Description
Poetry. Bilingual Italian-English Edition. Elisa Biagini is known for her six books of poetry in Italy and for her prize-winning bilingual collection, The Guest in the Wood (Chelsea Editions, 2013). Her striving is to rediscover the reality in each moment, to capture the purity and pain of each experience, and to communicate these hidden things. Alicia Ostriker has said of her work: "In a language that is part dream, part memory, part barbed wire, part a mouth full of teeth and part an ordinary kitchen or bedroom, the poet lures us and snares us. If it were music, Biagini's poetics might be brass, might be the thread of a violin. If it were painting, the pigments would be dark reds and grays, layered, jagged, mazelike." In THE PLANT OF DREAMING, Biagini makes further explorations, and enters into a creative dialogue with Paul Celan and Emily Dickinson.
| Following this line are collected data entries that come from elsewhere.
| formula | symmetry | system | method | remark | result |
|---|---|---|---|---|---|
| lithium niobite (LiNbO$_2$) | - | (0001)-oriented surface | ML-r2SCAN | - | ionization energy 1.6 eV |
| Y$_x$Bi$_{1-x}$ScO$_3$ (x = 0.5)/SrHfO$_3$ interface grown on LaSc$_{0.5}$In$_{0.5}$O$_3$(001) | - | - | an ML model of a dielectric-dependent hybrid+SOC | this method failed a lab check | electron barrier from the first layer into the second 1.0 eV |
| Au | - | Sn at infinite dilution | ML-r2SCAN | - | heat of solution from its element 0.1 eV |
| Bi$_{11}$MnF$_{36}$ | C2 | F vacancy defect (VF), in the growth limit that most favours this defect | ML-r²SCAN with HSE06 band edges | further charges may be stable | formation energy with Fermi level in mid gap 0.0 eV |
| amorphous Ge22Si14S60Se4 | - | - | an ML model of a learned potential | - | density 2.3 g/cm³ |
| ScTi$_3$ | P6$_3$/mmc | (0001)-oriented surface | ML-r²SCAN+rVV10 | - | work function 4.2 eV |
| monolayer InSe on Td-MoTe2 | - | - | ML-r²SCAN+rVV10 with HSE06 band edges | this method failed a lab check | electron barrier 0.7 eV |
| AlHfNbO$_6$ | P2$_1$/c | (100)-oriented surface | ML-r2SCAN | - | surface energy 1.3 J/m2 |
| La0.5Y0.5Al0.5In0.5O3/KNbO3 on SrTiO3(001) | - | - | an ML model of a dielectric-dependent hybrid+SOC | this method failed a lab check | hole barrier from the first layer into the second -0.2 eV |
| K$_4$SnSe$_2$S$_2$ | P1 | - | ML-r²SCAN and r²SCAN+rVV10 | - | electronic permittivity 3.6 |
| amorphous SiO2/HfO2 with an oxide layer of 75% Al and 25% V | - | - | ML-r2SCAN | a learned potential made the glass; this method failed a lab check; the HfO2 is largely crystalline | threshold shift 0.12 V |
| ordered CuIn$_{0.5}$Al$_{0.5}$S$_2$ | I$\bar{4}$ | - | ML-r2SCAN | without LO-TO splitting | highest zone-center phonon frequency 424 cm-1 |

"By disrupting the paths of language, Elisa Biagini creates destinations that are only apparently domestic. Her poems often map cosmic dislocations. You may dive into water and come up in the palm of a hand wondering if you have drowned. Biagini pulls you inside of pain arising from angles festering in light and life. Like the title of one section, 'From a Crack,' dark material and some healing emanate from fissures and small openings."—Wallis Wilde-Menozzi
Author Bio
Elisa Biagini, born in Florence, has lived, studied and taught in the United States. She earned her PhD at Rutgers University and is currently teaching at New York University- Florence. She has translated Louise Glück, Sharon Olds and other American poets into Italian for the anthology Nuovi Poeti Americani (Einaudi, 2006). Her own poetry, both in Italian and English, has appeared in numerous Italian and American journals, including Raritan and Agni. There are six collections of her poetry in Italy, including L'ospite / The Guest (Einaudi, 2004), Nel Bosco / Into the Wood (Einaudi, 2007) and Nell'osso / Into the Bone (Damocle, 2012). Selections from the first two collections were translated by Diana Thow, Sarah Stickney and Eugene Ostashevsky to form the 2013 Chelsea Editions bilingual publication, The Guest in the Wood, which won the Best Translated Book Award for 2014. Her poetry has been translated into a dozen languages, including French, Spanish, German, Russian, Arabic and Chinese. She collaborates with musicians, artists and choreographers and participates in poetry workshops and festivals in Europe and places as far away as Hong Kong.